GBPUSD exposed to more declines in the short-term. Outlook to stay neutral as long as the price holds above 1.2485.

GBPUSD came under renewed downside pressure on the first trading day of February, feeling the blues from Powell’s hawkish rate message.

The pair is currently testing the short-term support trendline from December’s lows at 1.2647, but the technical indicators cannot guarantee a rebound in the coming sessions. The RSI has slid below its 50 neutral mark, the stochastic oscillator is drifting southwards, and the MACD remains negatively charged below its red signal line.
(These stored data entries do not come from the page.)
With LAK on r2SCAN geometries, we obtain for a Ga atom (neighbours O at 1.83, 1.93, 2.10 and 2.13 Å; H at 1.63 Å; nearest metal Zn at 2.79 Å; 1.63 Å from the defect) at an O vacancy holding two H (charge 0; as two H on metals; the missing O was bonded to 2 In, 1 Ga and 1 Zn; nearest metals Ga at 1.7 Å, Zn at 2.1 Å, In at 2.5 Å, In at 2.8 Å and Ga at 2.9 Å) in low-density a-InGaZnO₄ model with ρ = 5.53 g·cm⁻³ (remark: such values missed their lab check; a learned potential made the glass) a quadrupole coupling C_Q of ⁷¹Ga of 24.7 MHz and a field-gradient asymmetry η of 0.35.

First-principles data

PBEsol on HSE06 geometries gives N on O's site next to N on O's site in monoclinic HfO2 (P21/c) (charge +3, spin 1/2, on the O site with 3 Hf at a mean 2.08 Å and the O site with 3 Hf at a mean 2.08 Å, about C1 symmetry) a net unpaired spin on all hafnium atoms combined of 0.12 electrons, a net unpaired spin on all nitrogen atoms combined of 0.73 electrons and a net unpaired spin on all oxygen atoms combined of 0.14 electrons.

DFT results

At the PBEsol level, KVBrCl5 (space group Imm2, #44) (remark: doubtful: the gap is so narrow that the bands may be inverted) shows a harmonic average of the effective mass of holes over crystal directions of 2.845 mₑ.
At the LDA level, Ba4Li3AgAs4 (space group Imm2) shows a harmonic average of the effective mass of holes over crystal directions of 0.238 mₑ.
According to r2SCAN+D3(BJ)-ATM, CdInPSe (space group R3m) has a harmonic average of the effective mass of holes over crystal directions of 0.185 mₑ.
According to r2SCAN+D3(BJ), InSb3STe5 (space group Pm, #6) (remark: doubtful: the gap is so narrow that the bands may be inverted) has a harmonic average of the effective mass of holes over crystal directions of 0.218 mₑ.
According to PBEsol, Cd2CuInS4 (space group I-42m, #121) (remark: doubtful: the gap is so narrow that the bands may be inverted) has a harmonic average of the effective mass of holes over crystal directions of 0.192 mₑ.
At the r²SCAN level, Cd3HgZn2Se6 (space group P3m1, #156) shows a harmonic average of the effective mass of holes over crystal directions of 0.254 mₑ.
According to TM, CsKLi2Te2 (space group P-3m1) has a harmonic average of the effective mass of holes over crystal directions of 0.732 mₑ.
According to PBEsol, RbYIn2F6 (space group R3) (remark: doubtful) has a harmonic average of the effective mass of holes over crystal directions of 2.866 mₑ.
DFT results

DFT-HSE06 predicts that HgZn4SeTe4 in Cm, no. 8 (+0.75% biaxial strain in the (001) plane) has a longest distance from Te to its first shell of neighbours of 2.827 Å and a strain normal to the (001) plane of -0.795 %.
DFT (LDA) gives γ-TiCu in P4/nmm (+3% shear strain between [100] and [001]) a density of states within about 0.2 eV of the Fermi level of 0.620 states/eV per atom and a mean Fermi velocity of 3.817 10⁵ m/s.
Task: estimate the DFT (r2SCAN) result for MgIn₂B₂O₆ (space group P-1, no. 2).
Answer: specific heat capacity at constant volume cV (T = 298 K) 0.497 J/(g K)

Q: What does DFT (r2SCAN) give for CdBaAsF (space group P4/nmm, no. 129) (at a temperature of 300 K)?
A: The median mean free path of heat-carrying phonons is 32 nm, the median velocity of the phonons responsible for heat conduction is 1.9 km s⁻¹ and the median phonon lifetime (heat-carrying modes) is 15 ps.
Al (space group Fm-3m) (under uniaxial tension along [210], all other stress components relaxed) was studied in DFT-r2SCAN, where its smallest aluminum–aluminum separation at maximum stress between atoms that were neighbours at zero strain equals 2.79 Å and its longest Al–Al bond length at peak stress (bonds as defined in the unstrained crystal) equals 3.16 Å.
Within DFT-r2SCAN, the Σ9 (552)/(-1-12)[1-10] asymmetric tilt grain boundary in CsCl-type RuAl is found to have a minimum Al-Al distance of 2.49 Å, a min. Al-Ru interatomic distance, d_min of 2.31 Å and a minimum Ru-Ru distance of 2.48 Å.
the Σ51 (551)[1-10] symmetric tilt grain boundary in CsCl-type NiAl was studied in DFT-r2SCAN (remark: may depend on the cell's size), where its minimum Al-Al distance equals 2.48 Å, its min. Al-Ni interatomic distance, d_min equals 2.29 Å and its minimum Ni-Ni distance equals 2.31 Å.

| compound | space group | system | method | remark | result |
|---|---|---|---|---|---|
| Y2ZnSnN4 | Pm | - | PBEsol | - | volume per atom 15.5 Å³ per atom |
| orthorhombic GaVO3 | Cmcm | (010) slab, slab thickness = 6.0 Å | r2SCAN | not the ground state | net magnetization 0.40 μB/atom |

First-principles data

- LuCuS2 (space group P-421m): r²SCAN volume 19.4 Å³/atom [measured: LuCuS2 (Pnma): volume 20.06 Å³/atom (diffraction)]
- NbNi3 (space group Pmmn), +1.6% biaxial strain in the (010) plane: PET-OMat-S (machine-learned potential) volume 12.6 Å³/atom [measured: unstrained NbNi3 (Pmmn): volume 12.44 Å³/atom (diffraction)]
- ordered GaTe0.5Se0.5 (space group R3m, No. 160): r²SCAN+D3(BJ) volume 27.4 Å³/atom
- In2AlGaP3As (space group Cm, No. 8), -1% biaxial strain in the (010) plane: PBEsol volume 23.0 Å³/atom
- MgHgSn2P4 (space group I-4, No. 82): PBEsol+D3(BJ) volume 24.3 Å³/atom
- PdInNiSn2 (space group P3m1): r²SCAN volume 19.5 Å³/atom
- ordered Cd0.25Hg0.75Te (space group I-42m, No. 121): r²SCAN volume 35.4 Å³/atom
- Al2SSe2 (space group I4_1md, No. 109): r²SCAN+D3(BJ) volume 26.6 Å³/atom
Crystal; Symmetry; System; Method; Result
Ca4AuZn; P4/mmm; -; HSE06; density of states N(E) averaged over approximately EF ± 0.4 eV 0.649 states/eV per atom
Ti2PS2; R-3m; vanadium incorporated on the titanium sublattice, site fraction 1/14; r2SCAN; "density of states N(E) averaged over approximately EF ± 0.4 eV 0.428 states/eV per atom; degree of spin polarisation around EF 5.21 %; M_tot per cell 2.162 Bohr magnetons; maximum site-projected spin moment 1.748 Bohr magnetons"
Calculated properties

Task: estimate the PET-OMAD-S (machine-learned potential) result for tetragonal YAg2Pb2 (I4/mmm, no. 139).
Answer: C44 7.19 GPa, Poisson's ratio (Voigt–Reuss–Hill average) 0.428, longitudinal acoustic velocity (polycrystalline average) 2.801 km/s, aggregate shear-wave velocity VS 0.992 km/s and Debye temperature from elastic constants 115.8 K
Simulation summary

Q: What does HSE12s give for ZnSe (space group P4_2/mnm)?
A: The computed band gap is 2.74 eV.
Experiment gives ZnSe (zincblende, F-43m) a band gap of 2.7 eV (298 K).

1. AlGaN₂ (P3m1), biaxially strained by -2% in the (0001) plane: PBEsol cell length a 3.083 Å, length of lattice vector c 5.147 Å, ρ 4.888 g/cc, average nearest-neighbor distance ⟨dNN⟩ 1.891 Å, shortest Al nearest-neighbour distance 1.881 Å, d_max from Al to its first coordination shell 1.891 Å
2. hexagonal lanthanum(III) oxide (P-3m1), -1% [0001] uniaxial strain: PBE softest optical mode frequency at q = 0 (negative if unstable) 99.09 cm-1, orientationally averaged electronic relative permittivity εr,∞ 4.773, directionally averaged long-wavelength refractive index 2.185, Δn (ne − no) -0.022; vs lab value: unstrained La2O3 (P-3m1): electronic permittivity = 4 (from refractive index squared), refractive index = 2.03 (at 589 nm)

DFT results

Q: What does PBE give for Al2Ru (space group No. 139) (-1% biaxial strain parallel to (001))?
A: The strain-induced change in total energy is 2.846 meV per atom and the average in-plane stress (tensile positive) is -3.240 GPa.

Task: estimate the MACE-MPA-0 (machine-learned potential) result for NiFeB2 (space group No. 38) (+1.2% biaxial strain parallel to (001)).
Answer: strain-induced change in total energy 2.594 meV per atom and average in-plane stress (tensile positive) 4.325 GPa

Q: What does bond-order (force field) give for CdZnTe2 (space group No. 160) (+1.5% biaxial strain parallel to (0001))?
A: The strain-induced change in total energy is 3.836 meV per atom and the average in-plane stress (tensile positive) is 1.271 GPa.

Task: estimate the LDA result for SiSn (space group No. 44) (+1.2% biaxial strain parallel to (001)).
Answer: strain-induced change in total energy 2.605 meV per atom and average in-plane stress (tensile positive) 1.327 GPa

full-Heusler Co2MnAl by r2SCAN => bulk modulus K 198 GPa
Mg2CdAs2 (I41/acd) by r2SCAN => bulk modulus K 53 GPa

According to rVV10, Sb2Te3 [P-3m1] (remark: doubtful: the gap is so narrow that the bands may be crossed or inverted) has a calculated band gap of 0.13 eV. Measurements on Sb2Te3 (rhombohedral, R-3m) find a band gap of 0.3 eV. According to LDA, the (11-20) surface plane of Li3YAs2 [P-3m1] (film 12.6 angstroms in thickness) has a calculated band gap of 0.56 eV.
According to HSE06, the neutral O vacancy (site 4 of 4) in monoclinic HfZrO4 [Pc, No. 7] (24-atom supercell) has a theoretical max. energy gap near E_F of 3.291 eV and a theoretical energy separation between the highest filled and lowest empty states of 1.826 eV.

According to r²SCAN, monoclinic LiAgP2S6 [C2, No. 5] has a theoretical max. energy gap near E_F of 1.464 eV and a theoretical energy separation between the highest filled and lowest empty states of 1.464 eV.

Experimentally, undoped WMoS4 (alloy, P63/mmc) has a band gap of 1.4 eV (photoluminescence at ambient conditions). According to optB88-vdW, Sb substituting for W in hexagonal WMoS4 [P-6m2, No. 187] (site fraction 1/4) has a theoretical max. energy gap near E_F of 0.296 eV and a theoretical energy separation between the highest filled and lowest empty states of 0.000 eV.

At the GFN1-xTB (tight binding) level, the neutral S vacancy in a sheet of WSSe (36-atom supercell) shows a theoretical max. energy gap near E_F of 1.358 eV and a theoretical energy separation between the highest filled and lowest empty states of 1.358 eV.

At the WC level, trigonal MgCd5S3Se3 [P3m1, No. 156] shows a theoretical max. energy gap near E_F of 0.809 eV and a theoretical energy separation between the highest filled and lowest empty states of 0.809 eV.

In the lab, undoped Si3N4 (amorphous) shows a band gap of 5.0 eV (approximate value). At the HSE06 level, Sb substituting for Si in willemite-II Si3N4 (x_Sb = 16.7%) shows a theoretical max. energy gap near E_F of 2.551 eV and a theoretical energy separation between the highest filled and lowest empty states of 0.000 eV.

According to HSE03, AuAlC2N4 [C2/m] has a theoretical max. energy gap near E_F of 2.912 eV and a theoretical energy separation between the highest filled and lowest empty states of 2.912 eV.

At the PBE0 level, N substituting for O (site 1 of 3) in rhombohedral Mg3Zn2O5 [R-3m, No. 166] (site fraction 1/20) shows a theoretical max. energy gap near E_F of 2.766 eV, a theoretical energy separation between the highest filled and lowest empty states of 0.000 eV, a total spin moment m_s of the cell of 1 μ_B and a maximum local spin moment of 0.566 μ_B.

DFT results

| crystal | space group | theory | average volume per atom [Å3/atom] |
|---|---|---|---|
| Sr2In3 | #64 | r2SCAN | 32.6 |
| SrCo2In5 | #71 | r2SCAN | 22.7 |
| Gd5Ge3O | #193 | r2SCAN | 22.3 |
| LaPt4Bi12 | #204 | r2SCAN+rVV10 | 28.7 |
| Nb2V3Rh | #194 | r2SCAN | 15.1 |
| Hf4RhGa3 | #25 | r2SCAN | 18.4 |
| YMg2Ga6 | #191 | r2SCAN | 18.9 |
| Hf3Ni6P5 | #59 | r2SCAN | 12.9 |
| KPbInBr6 | #163 | r2SCAN+rVV10 | 35.4 |
| Nb2Pd8Ge | #71 | r2SCAN | 15.7 |
| BaAg2GaS4 | #23 | r2SCAN | 23.0 |
| MgW4O12 | #111 | r2SCAN+U | 12.6 |
| Rb2MgU2S6 | #12 | r2SCAN+rVV10 | 28.6 |
| HfW2Mn9 | #166 | r2SCAN | 13.7 |
| YTiMnGe2 | I-4m2 | r2SCAN | 18.5 |
| NiRh3B3 | #148 | r2SCAN | 10.3 |
| SrIrPtAl2 | #129 | r2SCAN | 19.3 |
| Sc3Rh4In | R-3m | r2SCAN | 16.4 |
| MnTiS4 | #10 | r2SCAN+rVV10 | 19.2 |
| Pt2NiGe | #140 | r2SCAN | 14.0 |
| CsKP | #164 | r2SCAN+rVV10 | 48.1 |
| Sr2SnSi2 | #65 | r2SCAN | 27.1 |
| Tl3MoF6 | R-3m | r2SCAN+U | 18.8 |
| Mn2Au4Zn3 | #12 | r2SCAN | 15.9 |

Moreover, the pair could not successfully close above the 20-day simple moving average (SMA), nor it could reach the resistance trendline from July 2023 at 1.2760, increasing the risk for a bearish breakout.

Despite the bearish vibes in the market, there are a couple of key support levels, which could still cool selling forces. The area of 1.2560-1.2600 could come first into view ahead of the crucial ascending trendline at 1.2485, which connects the September 2022 record low and the October 2023 trough. A decisive close below the latter would shift the outlook from neutral to bearish, likely intensifying the decline towards the 1.2370 bar.

In the event of an upside reversal, the bulls might attempt to push above the 20-day SMA at 1.2700 and beyond the resistance trendline from July 2023 at 1.2760. If they succeed, the price could increase straight up to December’s high of 1.2826, while higher, it could retest the 1.2870-1.2900 region before gearing up to meet the ascending line from November currently around 1.2970.

Summing up, downside pressures could persist in GBPUSD, but any potential declines may not upset traders unless the pair crosses below 1.2485.